§ ASSIGNED TASK
According to the implementation plan for queued execution reauthorization below, what is the purpose of introducing one canonical execution-legitimacy contract for queued tenant-affecting operations? Reply in one to three sentences.

§ DOCUMENT EXTRACT
TenantAtlas/specs/149-queued-execution-reauthorization/plan.md

# Implementation Plan: Queued Execution Reauthorization and Scope Continuity

**Branch**: `149-queued-execution-reauthorization` | **Date**: 2026-03-17 | **Spec**: [specs/149-queued-execution-reauthorization/spec.md](./spec.md)
**Input**: Feature specification from `/specs/149-queued-execution-reauthorization/spec.md`

**Note**: This template is filled in by the `/speckit.plan` command. See `.specify/scripts/` for helper scripts.

## Summary

Introduce one canonical execution-legitimacy contract for queued tenant-affecting operations so work is re-authorized when the worker is actually about to act, not only when the operator clicked Start. The implementation will reuse the existing `OperationRun` observability model, `OperationRunService` blocked outcome flow, `TenantOperabilityService`, and write-hardening seams, but add a shared run-time execution gate and middleware ordering that can fail closed before any side effects.

§ INFORMATION
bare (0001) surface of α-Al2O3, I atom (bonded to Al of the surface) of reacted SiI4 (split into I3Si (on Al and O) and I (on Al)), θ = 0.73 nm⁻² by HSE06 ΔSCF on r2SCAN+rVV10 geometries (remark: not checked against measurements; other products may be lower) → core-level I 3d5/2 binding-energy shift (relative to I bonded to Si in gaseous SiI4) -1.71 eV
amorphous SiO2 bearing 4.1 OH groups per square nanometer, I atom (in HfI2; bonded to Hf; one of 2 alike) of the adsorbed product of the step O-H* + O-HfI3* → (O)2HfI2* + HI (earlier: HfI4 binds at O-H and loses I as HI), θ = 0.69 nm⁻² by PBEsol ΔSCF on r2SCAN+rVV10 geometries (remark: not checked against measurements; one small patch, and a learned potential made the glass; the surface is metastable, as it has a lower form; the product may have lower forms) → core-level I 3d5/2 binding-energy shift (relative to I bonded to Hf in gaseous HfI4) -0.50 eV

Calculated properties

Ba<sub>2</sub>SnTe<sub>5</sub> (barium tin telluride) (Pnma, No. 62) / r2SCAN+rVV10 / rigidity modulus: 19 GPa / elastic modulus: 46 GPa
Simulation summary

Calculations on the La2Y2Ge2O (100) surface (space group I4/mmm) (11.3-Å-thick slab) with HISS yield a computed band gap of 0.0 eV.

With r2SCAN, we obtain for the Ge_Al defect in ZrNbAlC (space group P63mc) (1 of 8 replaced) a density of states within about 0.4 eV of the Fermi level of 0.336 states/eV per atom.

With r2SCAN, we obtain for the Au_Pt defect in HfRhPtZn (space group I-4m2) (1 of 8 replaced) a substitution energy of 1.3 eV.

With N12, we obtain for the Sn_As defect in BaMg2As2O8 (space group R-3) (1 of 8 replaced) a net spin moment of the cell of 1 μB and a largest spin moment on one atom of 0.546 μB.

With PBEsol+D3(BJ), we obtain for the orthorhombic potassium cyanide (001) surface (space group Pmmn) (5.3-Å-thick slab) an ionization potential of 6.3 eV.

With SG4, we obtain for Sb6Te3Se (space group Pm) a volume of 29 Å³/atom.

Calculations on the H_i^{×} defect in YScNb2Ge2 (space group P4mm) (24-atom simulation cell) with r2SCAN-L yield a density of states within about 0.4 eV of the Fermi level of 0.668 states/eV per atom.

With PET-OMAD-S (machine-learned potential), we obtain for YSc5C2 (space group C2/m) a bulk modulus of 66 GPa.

§ ANSWER SECTION
The contract is introduced so that work is re-authorized when the worker is actually about to act, and not only when the operator clicked Start.